Repeat word for word every line of the data below, from the first through the line containing "15.9 ×10⁻¹⁶ Ω m² \\", and stop there.

Task input:
=== Section Start ===
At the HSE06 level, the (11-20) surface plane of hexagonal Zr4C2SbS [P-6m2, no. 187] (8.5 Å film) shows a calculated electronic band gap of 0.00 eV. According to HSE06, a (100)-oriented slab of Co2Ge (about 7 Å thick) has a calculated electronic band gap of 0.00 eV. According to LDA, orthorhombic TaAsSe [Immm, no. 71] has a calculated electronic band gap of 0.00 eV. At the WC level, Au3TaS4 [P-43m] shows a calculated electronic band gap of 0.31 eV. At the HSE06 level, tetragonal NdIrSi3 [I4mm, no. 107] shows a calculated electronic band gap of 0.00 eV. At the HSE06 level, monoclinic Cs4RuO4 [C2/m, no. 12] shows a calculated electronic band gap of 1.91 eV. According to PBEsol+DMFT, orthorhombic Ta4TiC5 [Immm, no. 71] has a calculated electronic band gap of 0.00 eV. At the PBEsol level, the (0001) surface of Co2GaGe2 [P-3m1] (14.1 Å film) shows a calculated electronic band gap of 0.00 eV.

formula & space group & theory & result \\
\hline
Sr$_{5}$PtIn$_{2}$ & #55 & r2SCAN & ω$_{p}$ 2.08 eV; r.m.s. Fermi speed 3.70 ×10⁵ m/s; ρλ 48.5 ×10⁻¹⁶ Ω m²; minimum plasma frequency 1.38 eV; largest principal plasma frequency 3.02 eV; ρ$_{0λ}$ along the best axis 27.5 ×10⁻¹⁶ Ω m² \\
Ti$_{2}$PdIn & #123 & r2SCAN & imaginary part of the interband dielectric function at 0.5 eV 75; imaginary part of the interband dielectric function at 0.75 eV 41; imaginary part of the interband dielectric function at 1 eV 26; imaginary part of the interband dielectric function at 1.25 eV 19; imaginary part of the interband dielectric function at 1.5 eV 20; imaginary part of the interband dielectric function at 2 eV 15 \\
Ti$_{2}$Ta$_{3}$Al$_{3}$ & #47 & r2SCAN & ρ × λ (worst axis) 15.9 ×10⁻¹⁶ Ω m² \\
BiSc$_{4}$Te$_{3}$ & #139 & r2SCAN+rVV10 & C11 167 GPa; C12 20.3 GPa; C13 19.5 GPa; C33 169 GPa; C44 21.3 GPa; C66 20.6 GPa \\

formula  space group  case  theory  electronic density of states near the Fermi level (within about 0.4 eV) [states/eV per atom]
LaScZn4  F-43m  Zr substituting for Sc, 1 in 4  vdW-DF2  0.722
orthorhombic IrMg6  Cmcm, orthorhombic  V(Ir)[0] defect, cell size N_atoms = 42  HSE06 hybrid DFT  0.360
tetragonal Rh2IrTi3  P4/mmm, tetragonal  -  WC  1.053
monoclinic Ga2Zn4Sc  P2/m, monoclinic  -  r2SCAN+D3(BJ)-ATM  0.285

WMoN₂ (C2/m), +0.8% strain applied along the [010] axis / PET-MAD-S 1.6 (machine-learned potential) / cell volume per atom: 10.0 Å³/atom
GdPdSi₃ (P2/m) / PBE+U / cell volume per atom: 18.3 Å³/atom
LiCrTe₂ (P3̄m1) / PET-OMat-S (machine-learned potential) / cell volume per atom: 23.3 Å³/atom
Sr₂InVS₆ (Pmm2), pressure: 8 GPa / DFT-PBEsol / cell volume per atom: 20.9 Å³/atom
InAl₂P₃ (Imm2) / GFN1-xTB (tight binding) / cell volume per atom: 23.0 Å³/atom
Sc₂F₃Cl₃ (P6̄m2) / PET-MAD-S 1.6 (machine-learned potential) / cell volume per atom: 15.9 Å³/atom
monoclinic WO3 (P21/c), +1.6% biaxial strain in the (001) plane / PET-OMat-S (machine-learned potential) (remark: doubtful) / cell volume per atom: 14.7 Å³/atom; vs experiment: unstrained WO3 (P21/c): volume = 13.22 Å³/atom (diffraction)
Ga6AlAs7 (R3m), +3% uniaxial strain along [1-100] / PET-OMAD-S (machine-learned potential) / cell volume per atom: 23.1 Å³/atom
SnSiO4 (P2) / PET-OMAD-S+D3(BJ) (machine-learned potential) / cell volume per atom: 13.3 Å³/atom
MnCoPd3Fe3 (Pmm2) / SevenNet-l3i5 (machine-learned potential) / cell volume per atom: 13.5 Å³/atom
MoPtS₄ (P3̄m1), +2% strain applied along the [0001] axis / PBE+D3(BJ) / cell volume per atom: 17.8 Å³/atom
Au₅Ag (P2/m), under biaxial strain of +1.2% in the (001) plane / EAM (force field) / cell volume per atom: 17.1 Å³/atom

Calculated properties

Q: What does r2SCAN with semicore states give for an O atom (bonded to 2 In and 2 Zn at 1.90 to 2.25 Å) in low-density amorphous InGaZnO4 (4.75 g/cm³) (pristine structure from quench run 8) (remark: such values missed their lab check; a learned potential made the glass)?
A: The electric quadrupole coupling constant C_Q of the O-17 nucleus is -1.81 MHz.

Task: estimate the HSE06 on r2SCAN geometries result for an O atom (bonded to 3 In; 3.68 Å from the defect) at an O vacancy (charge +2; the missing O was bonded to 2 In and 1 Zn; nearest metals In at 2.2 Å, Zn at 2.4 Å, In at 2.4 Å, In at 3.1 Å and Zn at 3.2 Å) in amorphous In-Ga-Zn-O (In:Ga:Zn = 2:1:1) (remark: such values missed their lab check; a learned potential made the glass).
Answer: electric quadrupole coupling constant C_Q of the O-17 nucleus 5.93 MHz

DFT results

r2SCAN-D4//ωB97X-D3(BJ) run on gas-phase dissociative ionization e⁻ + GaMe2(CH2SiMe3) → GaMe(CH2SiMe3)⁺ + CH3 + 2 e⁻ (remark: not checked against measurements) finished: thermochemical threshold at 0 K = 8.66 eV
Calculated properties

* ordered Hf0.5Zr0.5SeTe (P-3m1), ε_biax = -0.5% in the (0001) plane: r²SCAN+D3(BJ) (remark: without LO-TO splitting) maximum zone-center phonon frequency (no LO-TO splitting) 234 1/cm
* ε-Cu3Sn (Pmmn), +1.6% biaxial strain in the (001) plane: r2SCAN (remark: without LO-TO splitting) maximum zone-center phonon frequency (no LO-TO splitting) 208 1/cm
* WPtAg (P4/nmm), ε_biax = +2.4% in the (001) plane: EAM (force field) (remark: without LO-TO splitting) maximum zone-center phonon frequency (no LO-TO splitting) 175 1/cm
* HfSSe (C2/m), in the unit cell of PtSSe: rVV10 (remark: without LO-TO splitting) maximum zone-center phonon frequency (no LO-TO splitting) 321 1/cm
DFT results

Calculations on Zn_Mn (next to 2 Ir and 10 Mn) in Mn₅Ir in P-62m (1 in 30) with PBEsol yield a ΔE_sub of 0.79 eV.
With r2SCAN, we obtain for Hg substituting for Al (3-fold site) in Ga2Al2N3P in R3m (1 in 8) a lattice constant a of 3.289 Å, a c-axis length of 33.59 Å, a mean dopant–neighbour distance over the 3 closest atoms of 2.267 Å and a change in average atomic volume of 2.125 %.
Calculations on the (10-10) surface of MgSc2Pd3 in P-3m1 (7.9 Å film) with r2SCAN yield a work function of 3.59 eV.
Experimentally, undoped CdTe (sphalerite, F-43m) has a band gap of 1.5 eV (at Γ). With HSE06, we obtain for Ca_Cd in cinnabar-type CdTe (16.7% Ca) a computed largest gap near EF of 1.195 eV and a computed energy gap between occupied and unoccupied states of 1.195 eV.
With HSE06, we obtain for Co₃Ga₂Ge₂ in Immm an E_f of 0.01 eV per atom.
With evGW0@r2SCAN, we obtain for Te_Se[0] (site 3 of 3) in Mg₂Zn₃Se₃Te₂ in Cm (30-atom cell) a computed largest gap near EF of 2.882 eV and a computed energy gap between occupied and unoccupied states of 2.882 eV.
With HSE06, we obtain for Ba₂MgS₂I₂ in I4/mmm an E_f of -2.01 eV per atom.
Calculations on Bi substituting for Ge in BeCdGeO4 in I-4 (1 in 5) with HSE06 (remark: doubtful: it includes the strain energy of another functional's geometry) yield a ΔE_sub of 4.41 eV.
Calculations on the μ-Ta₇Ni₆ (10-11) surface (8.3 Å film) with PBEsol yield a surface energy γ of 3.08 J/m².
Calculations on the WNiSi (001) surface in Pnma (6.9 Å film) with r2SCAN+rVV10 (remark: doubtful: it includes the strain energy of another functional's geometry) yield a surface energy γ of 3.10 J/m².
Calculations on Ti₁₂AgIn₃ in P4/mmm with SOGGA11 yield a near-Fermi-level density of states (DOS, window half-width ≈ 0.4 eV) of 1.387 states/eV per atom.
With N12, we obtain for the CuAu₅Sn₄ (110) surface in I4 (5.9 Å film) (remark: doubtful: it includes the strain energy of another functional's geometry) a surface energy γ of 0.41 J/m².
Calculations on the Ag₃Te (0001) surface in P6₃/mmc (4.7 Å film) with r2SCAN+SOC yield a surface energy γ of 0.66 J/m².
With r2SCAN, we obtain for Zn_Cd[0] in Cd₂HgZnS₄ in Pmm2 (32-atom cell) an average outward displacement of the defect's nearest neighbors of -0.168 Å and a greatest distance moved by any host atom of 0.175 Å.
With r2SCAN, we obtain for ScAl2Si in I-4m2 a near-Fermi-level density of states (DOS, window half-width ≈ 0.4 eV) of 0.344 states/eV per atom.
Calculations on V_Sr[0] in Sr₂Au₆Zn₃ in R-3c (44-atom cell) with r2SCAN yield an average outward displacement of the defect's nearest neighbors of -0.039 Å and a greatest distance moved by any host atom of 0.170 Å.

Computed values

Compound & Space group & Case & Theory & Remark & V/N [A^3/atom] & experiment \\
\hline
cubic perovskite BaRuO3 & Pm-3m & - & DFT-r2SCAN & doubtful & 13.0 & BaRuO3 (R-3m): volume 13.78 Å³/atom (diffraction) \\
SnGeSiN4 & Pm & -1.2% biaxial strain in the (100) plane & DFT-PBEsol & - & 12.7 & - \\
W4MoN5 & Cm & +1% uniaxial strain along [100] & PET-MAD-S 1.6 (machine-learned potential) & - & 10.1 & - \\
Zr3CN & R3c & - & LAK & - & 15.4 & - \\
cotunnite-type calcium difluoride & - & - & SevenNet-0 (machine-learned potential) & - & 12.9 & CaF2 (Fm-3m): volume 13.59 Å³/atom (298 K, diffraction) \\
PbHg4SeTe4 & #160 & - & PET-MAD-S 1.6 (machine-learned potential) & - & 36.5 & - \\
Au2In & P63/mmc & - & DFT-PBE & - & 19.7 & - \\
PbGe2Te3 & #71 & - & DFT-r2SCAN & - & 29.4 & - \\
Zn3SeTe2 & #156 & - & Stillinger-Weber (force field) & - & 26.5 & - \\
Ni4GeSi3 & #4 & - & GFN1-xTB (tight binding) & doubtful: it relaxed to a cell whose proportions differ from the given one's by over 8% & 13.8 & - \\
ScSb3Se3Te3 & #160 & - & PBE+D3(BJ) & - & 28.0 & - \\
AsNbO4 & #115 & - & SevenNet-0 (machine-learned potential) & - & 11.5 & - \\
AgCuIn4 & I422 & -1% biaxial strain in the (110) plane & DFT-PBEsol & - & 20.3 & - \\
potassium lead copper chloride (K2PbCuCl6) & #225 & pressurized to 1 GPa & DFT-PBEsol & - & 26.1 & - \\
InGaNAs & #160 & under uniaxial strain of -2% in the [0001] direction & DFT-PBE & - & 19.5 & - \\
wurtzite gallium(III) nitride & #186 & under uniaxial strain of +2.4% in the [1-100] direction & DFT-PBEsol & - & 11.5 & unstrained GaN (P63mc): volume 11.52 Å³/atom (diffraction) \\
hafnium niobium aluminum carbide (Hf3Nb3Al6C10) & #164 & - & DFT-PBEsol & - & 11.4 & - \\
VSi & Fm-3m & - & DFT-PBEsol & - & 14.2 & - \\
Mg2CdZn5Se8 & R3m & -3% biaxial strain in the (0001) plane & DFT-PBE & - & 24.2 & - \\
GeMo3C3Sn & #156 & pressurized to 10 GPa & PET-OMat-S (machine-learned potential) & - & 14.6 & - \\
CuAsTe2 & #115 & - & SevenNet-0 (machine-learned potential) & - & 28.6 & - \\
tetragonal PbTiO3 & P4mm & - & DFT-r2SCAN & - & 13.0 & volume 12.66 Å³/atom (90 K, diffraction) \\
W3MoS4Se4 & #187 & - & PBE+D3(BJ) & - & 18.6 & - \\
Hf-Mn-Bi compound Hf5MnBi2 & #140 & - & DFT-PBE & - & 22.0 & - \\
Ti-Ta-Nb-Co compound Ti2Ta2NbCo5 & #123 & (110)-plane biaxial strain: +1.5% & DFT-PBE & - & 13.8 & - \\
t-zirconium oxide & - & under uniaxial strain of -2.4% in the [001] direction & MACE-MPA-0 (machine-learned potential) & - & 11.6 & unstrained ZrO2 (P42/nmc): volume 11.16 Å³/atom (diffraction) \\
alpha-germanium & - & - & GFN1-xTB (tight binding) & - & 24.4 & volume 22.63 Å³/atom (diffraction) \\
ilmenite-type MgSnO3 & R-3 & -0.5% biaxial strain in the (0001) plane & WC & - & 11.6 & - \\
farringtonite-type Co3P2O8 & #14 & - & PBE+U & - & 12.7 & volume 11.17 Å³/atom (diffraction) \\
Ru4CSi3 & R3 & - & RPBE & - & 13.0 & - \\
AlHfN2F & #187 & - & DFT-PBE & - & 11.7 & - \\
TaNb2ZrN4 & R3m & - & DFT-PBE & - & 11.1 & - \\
=== Section End ===
Completed task:
At the HSE06 level, the (11-20) surface plane of hexagonal Zr4C2SbS [P-6m2, no. 187] (8.5 Å film) shows a calculated electronic band gap of 0.00 eV. According to HSE06, a (100)-oriented slab of Co2Ge (about 7 Å thick) has a calculated electronic band gap of 0.00 eV. According to LDA, orthorhombic TaAsSe [Immm, no. 71] has a calculated electronic band gap of 0.00 eV. At the WC level, Au3TaS4 [P-43m] shows a calculated electronic band gap of 0.31 eV. At the HSE06 level, tetragonal NdIrSi3 [I4mm, no. 107] shows a calculated electronic band gap of 0.00 eV. At the HSE06 level, monoclinic Cs4RuO4 [C2/m, no. 12] shows a calculated electronic band gap of 1.91 eV. According to PBEsol+DMFT, orthorhombic Ta4TiC5 [Immm, no. 71] has a calculated electronic band gap of 0.00 eV. At the PBEsol level, the (0001) surface of Co2GaGe2 [P-3m1] (14.1 Å film) shows a calculated electronic band gap of 0.00 eV.

formula & space group & theory & result \\
\hline
Sr$_{5}$PtIn$_{2}$ & #55 & r2SCAN & ω$_{p}$ 2.08 eV; r.m.s. Fermi speed 3.70 ×10⁵ m/s; ρλ 48.5 ×10⁻¹⁶ Ω m²; minimum plasma frequency 1.38 eV; largest principal plasma frequency 3.02 eV; ρ$_{0λ}$ along the best axis 27.5 ×10⁻¹⁶ Ω m² \\
Ti$_{2}$PdIn & #123 & r2SCAN & imaginary part of the interband dielectric function at 0.5 eV 75; imaginary part of the interband dielectric function at 0.75 eV 41; imaginary part of the interband dielectric function at 1 eV 26; imaginary part of the interband dielectric function at 1.25 eV 19; imaginary part of the interband dielectric function at 1.5 eV 20; imaginary part of the interband dielectric function at 2 eV 15 \\
Ti$_{2}$Ta$_{3}$Al$_{3}$ & #47 & r2SCAN & ρ × λ (worst axis) 15.9 ×10⁻¹⁶ Ω m² \\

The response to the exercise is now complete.